Most hosting providers operate legal documents that read like insurance contracts: paragraphs of nested defined terms designed to maximise the provider's discretion and minimise the customer's recourse. We have read those documents, customers we work with have been burned by those documents, and we wrote ours to be structurally different. The intent is to publish what we will actually do, not what we reserve the right to do.
Three commitments structure everything below. First, we do not add capacity for unilateral termination beyond what is explicit in the AUP. If we cannot point to a specific clause that names your situation, we cannot terminate. Second, we do not write discretionary clauses that say "at our sole discretion" or equivalent. Discretion gets exercised; the language exists to give cover for arbitrary decisions. We avoid it. Third, we publish what we collect, what we retain, and for how long. Privacy policies that say "we may collect" rather than "we collect" are doing the same defensive expansion that we are trying to avoid.
The documents below are written by the engineers who run the service, not by external counsel optimising for the broadest possible interpretation. Counsel reviewed them; counsel did not draft them. The result is documents that operators can read and understand in a single sitting without a glossary. If something in any of the documents is ambiguous to you, ask on Telegram. We will either clarify or update the document to be clearer.
What the documents cover and what they do not.
The four documents together govern the operational relationship between us and customers. The Acceptable Use Policy lists what workloads we host and what we decline, including specific categorical exclusions (CSAM, malware command-and-control, phishing kits, DDoS-for-hire) and the operational thresholds for content that requires additional scrutiny. The Privacy Policy lists what data we collect and retain, what we do not log, and how we respond to legal process from each of our operating jurisdictions. The Terms of Service govern the contractual relationship: scope of service, payment, dispute resolution, and the limits of our operational responsibility. The Refund Policy lists what we refund and what we do not, with the reasoning behind each category.
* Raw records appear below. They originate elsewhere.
Computed values

Hf4PdCu (Cmmm), Fe substituting for Cu, 1 in 6 | DFT (r2SCAN) | electronic density of states near the Fermi level (within about 0.4 eV) 0.645 states/eV per atom
RuIrO4 (I41md), neutral Ru vacancy, 24-atom cell, from the pure elements | hybrid DFT (HSE06) (remark: doubtful: it includes the strain energy of another functional's geometry) | defect formation energy 5.31 eV
TlAsP2Se6 (P21) | DFT-PBEsol | ΔEf -0.13 eV/atom
Al2BP2As (I-4m2) | DFT (r2SCAN) | a 3.654 Å | unit cell dimension c 16.24 Å | volumetric mass density 3.087 g/cm³ | mean nearest-neighbour distance 2.236 Å | smallest interatomic separation 2.121 Å
Ti4FeRh(110) slab (P4/mmm), slab thickness = 8.5 Å | r2SCAN+rVV10 | surface energy 2.45 J/m2
Ti6SnGePt (P-6) | hybrid DFT (HSE06) | atomic volume 17.1 Å³ per atom
InGaAl3Sb5 (Cm) | HSE03 | computed smallest direct gap 1.262 eV
CrIrAl2 (Fm-3m), point defect Cr_Ir⁰, 32 atoms per supercell | HISS | electronic density of states near the Fermi level (within about 0.4 eV) 0.157 states/eV per atom | spin polarization P close to the Fermi level 7.24 % | total magnetization of the cell 26.48 Bohr magnetons | highest spin moment of any atom 3.534 Bohr magnetons
LaPd2ZnHg (F222) | BEEF-vdW | atomic volume 22.1 Å³ per atom
Hf3S3Se2Te, isolated sheet | DFT (r2SCAN) | EA 4.83 eV
FrZnI3 (Cmc2_1) | DFT-PBEsol | ΔEf -1.14 eV/atom
Ca4SnP (P4/mmm) | PET-OMat-S (machine-learned potential) | bulk modulus B0 36 GPa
Compound	Symmetry	Method	Magnetic moment [Bohr magnetons per atom]	measured
Fe3C	P6_322, no. 182	DFT-r2SCAN	1.75	Fe3C (cementite, Pnma): saturation moment per atom 1.2 μB (291 K, average per Fe atom at 18 C)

First-principles data

| Compound | Symmetry | System | Theory | Remark | Computed band gap Eg [eV] | experiment |
|---|---|---|---|---|---|---|
| SnSiO4 | Cc | -1.5% [100] uniaxial strain, lateral dimensions fixed | HSE06@PBE | - | 4.55 | - |
| CsCu2Cl3 | Cmcm | +3% isotropic strain within the (001) plane | GGA-PBE | - | 1.78 | CsCu2Cl3 (Cmcm): optical gap 4.33 eV (film, 90 K, optical absorption) |
| In4GaP4As | Cm | +2% biaxial strain in the (001) plane, other dimensions held | HSE06@PBE | doubtful: the k-mesh, or the interpolation on it, may be too coarse | 0.97 | - |
| NaAlI4 | - | sheet | HSE | - | 2.61 | - |
| SnHgS2 | R3m | - | r²SCAN+rVV10 | - | 0.52 | - |
| TiNiSi | F-43m | - | GW (G₀W₀@PBE) | - | 1.25 | - |
| InGa3Al2As6 | P3m1 | - | SCAN | - | 0.54 | - |
| Nb2AsP | Imm2 | ε_[001] = +1%, uniaxial | GGA-PBE | - | 0.00 | - |
| SiSSe | P3m1 | - | r²SCAN0 | - | 2.23 | - |
| ScInN2 | Pna2_1 | - | B3LYP | - | 3.49 | - |
| Ba2ZrTiO6 | Fm-3m | - | LAK | - | 2.86 | Ba2ZrTiO6 (alloy, Pm-3m): band gap 3.3 eV (diffuse reflectance) |
| Mg2STe | P3m1 | - | HSE06+D3(BJ) | - | 2.35 | - |
| Ru4GeSi3 | R3 | ε_[0001] = -2.4%, uniaxial | GW (G₀W₀@PBE) | doubtful: the step to a band edge, which was taken from another method's bands, may not hold here | 0.25 | - |
| Ag2In2SeS3 | C2 | - | r²SCAN+D3(BJ)-ATM | - | 0.74 | - |
| W3MoS7Se | P3m1 | - | GGA-PBE | - | 0.69 | - |
| β-NiGa | - | -2% isotropic strain within the (110) plane | vdW-DF2 | - | 0.00 | - |
| MoSSe | P-3m1 | - | SCAN | - | 0.68 | MoSSe (P3m1): band gap 1.96 eV (film, 1 layer, 13 K, scanning tunnelling spectroscopy) |
| BaCuF4 | Cmc2_1 | -1.5% isotropic strain within the (001) plane | rSCAN | doubtful: so small a gap may close between the k-points | 0.05 | - |
| tetragonal BaTiO3 | - | -3% isotropic strain within the (100) plane | B3LYP | - | 3.55 | unstrained BaTiO3 (P4mm): band gap 3.55 eV (polycrystal, optical band gap) |
| alpha-Ga2O3 | R-3c | - | r²SCAN | - | 3.43 | band gap 5.1 eV (α, corundum) |
| zinc-blende CdS | F-43m | +2% uniaxial strain along [111] | MS2 | - | 1.38 | unstrained CdS (sphalerite, F-43m): band gap 2.42 eV (298 K) |
| CaCd2P2 | P-3m1 | +2% isotropic strain within the (0001) plane | GGA-PBEsol | - | 0.70 | unstrained CaCd2P2 (P-3m1): band gap 1.58 eV (powder, photoluminescence) |
| WNb3S7Se | P3m1 | 1.5 GPa | GFN1-xTB (tight binding) | - | 0.00 | - |
| YScInN3 | P3m1 | - | HSE | - | 1.99 | - |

Each document is governed by the laws of the specific jurisdiction where the customer infrastructure is racked. A customer with a VPS in Bulgaria operates under Bulgarian law for that VPS. A customer with infrastructure across Bulgaria and Iceland operates under each respective jurisdiction for each component. This multi-jurisdictional structure is intentional. It distributes legal-process risk across jurisdictions rather than concentrating it in a single choke point. The privacy SaaS case study in our case-study library documents how this structure absorbed two demand letters across an 18-month operational window without operational disruption.
When documents change, we say why.
Every legal document carries a "last updated" date. Material changes are accompanied by a change summary at the top of the document explaining what changed and why. We do not update legal documents silently; we do not push terms changes by email at midnight on a Sunday; we do not require customers to accept new terms as a condition of continued service for minor clarifications.
For material changes that affect customer rights or our obligations, customers receive 30 days advance notice through their account contact and through a posted notice on this page. Customers who disagree with the proposed changes can terminate service with full pro-rata refund for the unused portion of their current billing period. We have made this commitment in writing because it constrains us in a way most hosting providers are not constrained, and it is structurally important for customer trust in a relationship where customer identity is intentionally minimised.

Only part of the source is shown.